Post by Hydrostatic Dazza » Fri Sep 13, 2019 6:54 am

DonW wrote: Tue Sep 10, 2019 12:04 am
Hydrostatic Dazza wrote: Mon Sep 09, 2019 10:44 pm How about skipping screws and broaching etc and using a mild Loctite for the crank to axle bond via the quartering jig, then cross drilling the crank and axle (use PCB type carbide drill, not a twist drill) and fitting a pin. For pins the smooth shanks of 1.50mm HSS drills worked well for me. Insert the pin with a retainer compound. One can use a small drift made from a 1.40mm drill shank inserted into a small piece of round, to knock the pin out if the need arises to pull the wheel, axle crank assembly down with a warming to break the Loctite crank to axle bond.
Might save a lot of fluffing about and still look sweet. 1.5mm HSS pins will be more then strong enough to handle the torque loads. Heck 0.50mm would be enough.
That thought occurred to me but it does preclude giving a slight tweak to the quartering so the drilling for the pin needs to be very precise.

Don
For what it may be worth, I did one crank to axle, Loctite, let set, drilled and pinned it.

Image

Image

Image

then I fitted the other side and Loctite in the quartering jig, let set.

Image

Image

The tapered wood wedge is to ensure firm positive location of the crank pins in the jig while the Loctite cures.


Image

I then fitted the wheel sets in the frames along with the rods and bushes etc to check all is rolling sweet.
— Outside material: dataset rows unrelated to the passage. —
| Formula | Symmetry | Case | Theory | Remark | Result |
|---|---|---|---|---|---|
| Se-Ge-Si-Ga glass (11 at.% Ge, 7 at.% Si and 3 at.% Ga, balance Se) | - | - | ML-HSE06 | a learned potential made the glass | predicted gap without tail states 2.33 eV |
| LaAl2N4 | Cmcm | (130) surface | ML-r2SCAN | - | adsorption energy of S by r2SCAN -1.65 eV |
| NaTa0.75Nb0.25O3/BiInO3 on La0.5Y0.5ScO3(001) | - | - | an ML model of a dielectric-dependent hybrid+SOC | this method failed a lab check | hole barrier from the first layer into the second -0.75 eV |
| GaAl3O6 | R-3 | H at an interstitial site (H_i) | an ML model of the study of a defect (r2SCAN, against HSE06's band edges, with one trapped carrier's self-interaction removed) | further charges may be stable | defect's formation energy in mid-gap, under the growth that favours it 1.69 eV |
Task: estimate the ML-HSE06 result for Ag$_{4}$Nb$_{3}$SbTe$_{12}$ in P2$_{1}$/m, no. 11.
Answer: estimated electronic band gap 0.0 eV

Machine-learning estimates for materials that may not exist (not simulated directly):

Gd₂NiAl₄Ta₂ (#139) by ML-r2SCAN -> elastic shear modulus 64 GPa
Ta3Te12Mo4Se (P2/m) by ML-r2SCAN+rVV10 -> elastic shear modulus 25.2 GPa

Task: estimate the ML-DFT (r2SCAN) result for the aluminum nitride (0001)/Fe2CuGe2 interface.
Answer: areal energy density of the interface 2.35 J/m2

Q: What does ML-DFT (r2SCAN) give for GaLa on top of a-Al2O3 (remark: a learned potential made the glass; this method failed a lab check)?
A: The Φ_m,eff is 3.34 eV.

crystal, method, unrelaxed work of separation W_sep [J/m2]
AuIn2(111)/h-BN monolayer contact, ML-r2SCAN+rVV10, 0.28
Sc(0001)/Sb2Te3 monolayer contact, ML-r2SCAN+rVV10, 4.09
Ni(100)/WSe2 monolayer contact, ML-r2SCAN+rVV10, 1.25
monolayer PtSe2 on ZrSiTe, ML-r2SCAN+rVV10, 0.27
VTe2/BiOBr monolayer contact, ML-r2SCAN+rVV10, 0.23
Ni(111)/SnSe monolayer contact, ML-r2SCAN+rVV10, 1.70
VTe2/PdSe2 monolayer contact, ML-r2SCAN+rVV10, 0.27
monolayer MoTe2 on Ta(111), ML-r2SCAN+rVV10, 1.62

Approximate values from a learned model for real and hypothetical materials:

We ran ML-r2SCAN on the (0001) surface of Sc6VSi3P2 [P-3m1] and found that its work function φ is 3.27 eV. We ran ML-r2SCAN with HSE06 band edges on interstitial La in Ga3O3(PO4) [R3m] (in the growth that favours it most) (remark: further charges may be stable) and found that its defect formation enthalpy with the Fermi energy at midgap is 3.43 eV.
# Surrogate-model predictions for real and hypothetical materials

| formula | space group | functional | imaginary part of the interband dielectric function at 1 eV |
|---|---|---|---|
| Zr2CoAu | Fm-3m | ML-DFT-r2SCAN | 36.4 |
| Ni₆Fe₃Ca₅P₈ | P-3m1, trigonal | ML-DFT-r2SCAN | 23.2 |
| Pt₉Cu₉Al₈Ca₂ | Pmmm, orthorhombic | ML-DFT-r2SCAN | 43.6 |
| Ni₂ScBa | P4/mmm, tetragonal | ML-DFT-r2SCAN | 27.8 |
| AlGa₂AuLa | Imm2, orthorhombic | ML-DFT-r2SCAN | 38.0 |
| InSnNi | Pccm, orthorhombic | ML-DFT-r2SCAN | 22.5 |
| Ga3Y2 | P-1 | ML-DFT-r2SCAN | 29.5 |
| Ca₄Ba₂As₃O₂ | I4/mmm, tetragonal | ML-r2SCAN+rVV10 | 2.84 |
Crystal	Method	Remark	Result
Fm$\bar{3}$m CaS(100) grown on Fm$\bar{3}$m Li$_{2}$O(111)	ML-r2SCAN+rVV10 with HSE06 band edges	-	valence band offset (CaS relative to Li$_{2}$O) 0.6 eV
P$\bar{3}$m1 MgCl$_{2}$(0001) grown on F$\bar{4}$3m GaAs(100), coincidence cell 2	ML-r2SCAN+rVV10 with HSE06 band edges	-	valence band offset (MgCl$_{2}$ relative to GaAs) -4.6 eV
F$\bar{4}$3m BAs(110) grown on I4/mmm Ca$_{4}$P$_{2}$O(001)	ML-r2SCAN+rVV10 with HSE06 band edges	-	valence band offset (BAs relative to Ca$_{4}$P$_{2}$O) -0.1 eV
Pnma Ca$_{2}$SiO$_{4}$(100) grown on P6$_{3}$/mmc WSe$_{2}$(0001)	ML-r2SCAN+rVV10 with HSE06 band edges	-	valence band offset (Ca$_{2}$SiO$_{4}$ relative to WSe$_{2}$) -0.7 eV
F$\bar{4}$3m Li$_{2}$AgSb(110) grown on F$\bar{4}$3m InP(111)A, coincidence cell 2	ML-r2SCAN+rVV10 with HSE06 band edges	-	valence band offset (Li$_{2}$AgSb relative to InP) 1.5 eV
R$\bar{3}$m NaErS$_{2}$(0001) grown on Pm$\bar{3}$m SrTiO$_{3}$(110)	ML-r2SCAN+rVV10 with HSE06 band edges	4f levels left out	valence band offset (NaErS$_{2}$ relative to SrTiO$_{3}$) 2.4 eV
I$\bar{4}$ Cu$_{2}$ZnGeTe$_{4}$(100) grown on F$\bar{4}$3m AlAs(100)	ML-r2SCAN+rVV10 with HSE06 band edges	-	valence band offset (Cu$_{2}$ZnGeTe$_{4}$ relative to AlAs) 1.0 eV
P6$_{3}$/mmc YCuO$_{2}$(11$\bar{2}$0) grown on P2$_{1}$/m HfSe$_{3}$(001)	ML-r2SCAN+rVV10 with HSE06 band edges	-	valence band offset (YCuO$_{2}$ relative to HfSe$_{3}$) 0.0 eV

Estimates, from a fitted model

# ML-estimated energy gap [eV]; ML-estimated total thermal conductivity [W/(m K)]; ML-estimated average volume per atom [Å³]
SrTe0.99S0.01: 3.65 4.8 37
RbNbSe<sub>2</sub>S<sub>7</sub>: 1.78 1.0 25
Cs<sub>4</sub>BiSbBr<sub>12</sub>: 2.34 0.28 37
Rb<sub>2</sub>In<sub>2</sub>Br<sub>6</sub>: 2.70 0.51 36
Ti<sub>11</sub>MnO<sub>20</sub>: 0.66 3.2 10.7
Ca<sub>0.6</sub>Eu<sub>0.4</sub>Mg<sub>2</sub>Bi<sub>2</sub>: 0.15 2.5 30
Bi<sub>1.99</sub>Sm<sub>0.01</sub>Te<sub>2</sub>S: 0.28 0.8 31
Gd<sub>0.4</sub>Sm<sub>0.6</sub>ScS<sub>3</sub> (Pnma, No. 62): 1.83 1.2 21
TiO2–TeO2 glass (53 mol% TiO2, 47 mol% TeO2)
functional: ML-r²SCAN+rVV10
remark: a learned potential made the glass
elastic modulus: 68 GPa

Machine-learning estimates for materials that may not exist (not simulated directly):

With ML-HSE06 + spin-orbit coupling, we obtain for the junction between AlGaAs (68.75% Al) and InAlP (25% In), strained to Al$_{0.25}$Ga$_{0.75}$As (110) (remark: this method failed a lab check) an E$_c$(In$_{0.25}$Al$_{0.75}$P) - E$_c$(Al$_{0.6875}$Ga$_{0.3125}$As) of -0.26 eV.

With ML-HSE06 + spin-orbit coupling, we obtain for the junction between ZnCdSe (25% Zn) and InAs, strained to Zn$_{0.25}$Cd$_{0.75}$Se (001) (remark: this method failed a lab check) an E$_c$(InAs) - E$_c$(Zn$_{0.25}$Cd$_{0.75}$Se) of -0.34 eV.

Calculations on Ge/In0.4375Ga0.5625As0.3125P0.6875 on GaAs(001) with ML-HSE06 + spin-orbit coupling (remark: this method failed a lab check) yield an E$_c$(In$_{0.4375}$Ga$_{0.5625}$As$_{0.3125}$P$_{0.6875}$) - E$_c$(Ge) of 0.06 eV.

With ML-HSE06 + spin-orbit coupling, we obtain for the junction between InGaAs (50% In) and InAlAs (43.75% In), strained to In$_{0.6875}$Ga$_{0.3125}$As (001) (remark: this method failed a lab check) an E$_c$(In$_{0.4375}$Al$_{0.5625}$As) - E$_c$(In$_{0.5}$Ga$_{0.5}$As) of 0.59 eV.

Estimates from a network trained on simulations for known or invented materials (not simulated directly)

With ML-r2SCAN+rVV10, we obtain for Ag₃CsSe₂ (space group P-3m1, trigonal) (at 300 K) a lattice thermal conductivity of 0.50 W/(m K).
Calculations on Au₂KNa₃P₂ (space group Pm, monoclinic) (at 300 K) with ML-r2SCAN yield a lattice thermal conductivity of 1.29 W/(m K).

Properties predicted by machine learning for possibly hypothetical materials:

At the ML-r²SCAN level, Mg2IrPtZn (C2/c) shows a bulk modulus of 129 GPa. According to ML-r²SCAN, the (011) surface of Lu2La2Fe3Se2C2 (P-1) has an ionization potential of 3.29 eV. At the ML-RPBE level, the (111) surface of Ba3CaPd (Pm-3m) shows an adsorption energy of N by RPBE of -0.80 eV. According to ML-r²SCAN+D3, amorphous Si34Sb4Te56S6 (remark: a learned potential made the glass) has a formation energy of -0.04 eV/atom. At the ML-r²SCAN with HSE06 band edges level, La_Sc in RaLa2Sc2O7 (P4_2/mnm) (Δμ at the growth limit of lowest defect ΔHf) (remark: further charges may be stable) shows a formation energy with Fermi level in mid gap of 1.46 eV. At the ML-r²SCAN+rVV10 level, Pb0.87Hf0.13Ox glass (remark: a learned potential made the glass) shows a density of 8.27 g/cm³. At the ML-r²SCAN+rVV10 with HSE06 band edges level, F-43m ZnTe(110) on Fm-3m Mg2Ge(111) shows a valence offset (film less substrate) of -0.84 eV. At the ML-r²SCAN level, the (011) surface of NbWB3 (Cmcm) shows a work function of 4.48 eV.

formula	space group	functional	estimated E_gap [eV]
Zr2O3Te	Pca21	ML-r2SCAN+rVV10	1.14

According to ML-DFT (r2SCAN), a neutral missing germanium atom in Y4GeAsSe2 (Immm, no. 71) (Ge-rich conditions) has a formation energy of 3.3 eV.
At the ML-DFT (r2SCAN) level, a neutral missing oxygen atom in BaCa3Ti4O12 (I4mm, no. 107) (O-rich conditions) shows a formation energy of 5.1 eV.
At the ML-DFT (r2SCAN) level, a neutral missing oxygen atom in AuPO3 (Pmma, no. 51) (O-rich conditions) shows a formation energy of 3.2 eV.
According to ML-DFT (r2SCAN), a neutral missing oxygen atom in GaSb3O9 (C2/c, no. 15) (O-rich conditions) has a formation energy of 2.9 eV.
According to ML-DFT (r2SCAN), a neutral missing oxygen atom in NaSrTa2O6 (R-3, no. 148) (O-rich conditions) has a formation energy of 6.8 eV.
At the ML-DFT (r2SCAN) level, a neutral O vacancy in In2RuO6 (Pbcn) (O-rich) shows a formation energy of 1.6 eV.
According to ML-DFT (r2SCAN), a neutral missing molybdenum atom in Mo6AgC (R-3m, no. 166) (Mo-rich conditions) has a formation energy of 2.1 eV.
According to ML-DFT (r2SCAN), a neutral missing oxygen atom in NiPd3O6 (R3, no. 146) (O-rich conditions) has a formation energy of 2.0 eV.
According to ML-DFT (r2SCAN), a neutral missing magnesium atom in BaMg2RhGa (P4/mmm, no. 123) (Mg-rich conditions) has a formation energy of 1.8 eV.
At the ML-DFT (r2SCAN) level, a neutral missing sulfur atom in MgMn2S4 (Imma, no. 74) (S-rich conditions) shows a formation energy of 1.5 eV.
According to ML-DFT (r2SCAN), a neutral Si vacancy in Ru2Si (Pnma) (Si-rich) has a formation energy of 3.6 eV.
At the ML-r2SCAN+rVV10 level, a neutral O vacancy in LaAuO2 (P2/c) (O-rich) shows a formation energy of 3.6 eV.
According to ML-DFT (r2SCAN), a neutral missing oxygen atom in Ba2SrMgTa2O9 (P63/mmc, no. 194) (O-rich conditions) has a formation energy of 6.6 eV.
According to ML-DFT (r2SCAN), a neutral Ti vacancy in TiAs2O7 (P63/m) (Ti-rich) has a formation energy of 15.7 eV.
According to ML-DFT (r2SCAN), a neutral missing iron atom in Fe2Ni4H (Cmmm, no. 65) (Fe-rich conditions) has a formation energy of 1.5 eV.
At the ML-r2SCAN+U level, a neutral missing oxygen atom in Li9In21O40 (I-4, no. 82) (O-rich conditions) shows a formation energy of -0.1 eV.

# Learned estimates of DFT results (not simulated directly)

1. PtIrMo2 (Pmmm): ML-r2SCAN maximum ρλ over the transport axes 11.7 ×10⁻¹⁶ Ω m²
2. GaAuTeS (Cc): ML-r²SCAN+rVV10 tensile modulus 41.3 GPa
3. Al5Sr (P6/mmm): ML-r2SCAN density of states at the Fermi level 0.397 per eV per atom
4. AgSeO5 (P-1): ML-r²SCAN + spin-orbit coupling SOC-induced conduction-band spin splitting 0.0 meV
5. La2YBaTe4 (P2/m): ML-r²SCAN+rVV10 unscreened plasma energy (minimum over polarisation directions) 3.73 eV
6. CuBaH3 (Cmc2_1): ML-r2SCAN c-axis hole effective mass 0.86 m_e
7. Y2Ge5O13 (P-1): ML-r²SCAN+rVV10 heat capacity per unit mass at constant volume and 298 K 0.475 J/g·K
8. ULi2Na3Cl9 (P-3m1): ML-r²SCAN+U shifted to the HSE06 gap threshold energy for direct absorption of 10 per micrometer 5.46 eV
9. NaBi (P21/c): ML-r²SCAN+rVV10 shifted to the HSE06 gap threshold energy for direct absorption of 1 per micrometer 0.83 eV
10. amorphous Zn38W29Si21Sn12 oxide: ML-r²SCAN with HSE06's shift (remark: a learned potential made the glass; this method failed a lab check) refractive index at a wavelength of 633 nm 1.848
11. Mn4Sc7YSi32 (P31m): ML-r2SCAN maximum sphere-projected spin moment 1.17 Bohr magnetons
12. ordered Ti4Zn0.75Hg0.25N2 (R-3m): ML-r2SCAN density 6.02 g/cc
13. WCs3F7 (P4/mbm): ML-r²SCAN+U electron effective mass mn* (density of states) 7.9 m_e
14. ordered CdSn0.5Si0.5P2 (I-4): ML-r2SCAN stiffness matrix element C13 60 GPa
15. NASICON-type NaZr2P3O12: ML-r²SCAN + spin-orbit coupling valence-band spin splitting Δv 0.00 meV
16. GaNb3P6O24 (R3): ML-r²SCAN shifted to the HSE06 gap νd 27.0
Values estimated by a neural network for real and hypothetical materials

When HfSrS3 (space group #62) is calculated with ML-HSE06, on the structure from r²SCAN+rVV10, the optical dielectric constant ε∞ calculated with HSE06 is 6.82.
When Na2VO2(PO4) (space group #146) is calculated with ML-DFT (r2SCAN) (remark: without LO-TO splitting), the top zone-centre optical mode is 1116 cm-1.
When LaAlO3/Ba0.5Sr0.5TiO3 on Ba0.5Pb0.5TiO3(001) is calculated with an ML model of a dielectric-dependent hybrid with spin–orbit coupling (remark: this method failed a lab check), the conduction band discontinuity ΔEc (positive if higher in Ba0.5Sr0.5TiO3) is -1.85 eV.
When KCN (space group Pmmn) is calculated with ML-DFT (r2SCAN), the total (electronic + ionic) dielectric constant is 4.54.
When Ga2MnAlTe4 (space group I-4) is calculated with ML-r²SCAN+rVV10, the bulk elastic modulus is 38.3 GPa.
When CaTi6VN8 (space group #225) is calculated with ML-DFT (r2SCAN), the Drude plasma energy ħΩ_p is 3.92 eV.
We ran ML-r²SCAN+rVV10, averaged at 300 K on cadmium hydroxychloride (space group #186) and found that its mean hole effective mass mh* is 2.35 m0.
We ran ML-hybrid DFT (HSE06) on amorphous aluminum silicon scandium oxide (Al0.48Si0.44Sc0.08O1.72) (remark: a learned potential made the glass) and found that its estimated bandgap with tail states is 5.63 eV.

When satisfied the quartering was sweet, I dropped the wheel sets out and drilled and pinned the remaining other side of crank/axles.
I am thinking if I need to pull down the wheel sets, tap-tap the pins out, a slight warming of the wheels with the LPG torch to break the Loctite.
I reckon the important thing is a good accurate and stable quartering jig. Take the time to make a nice one.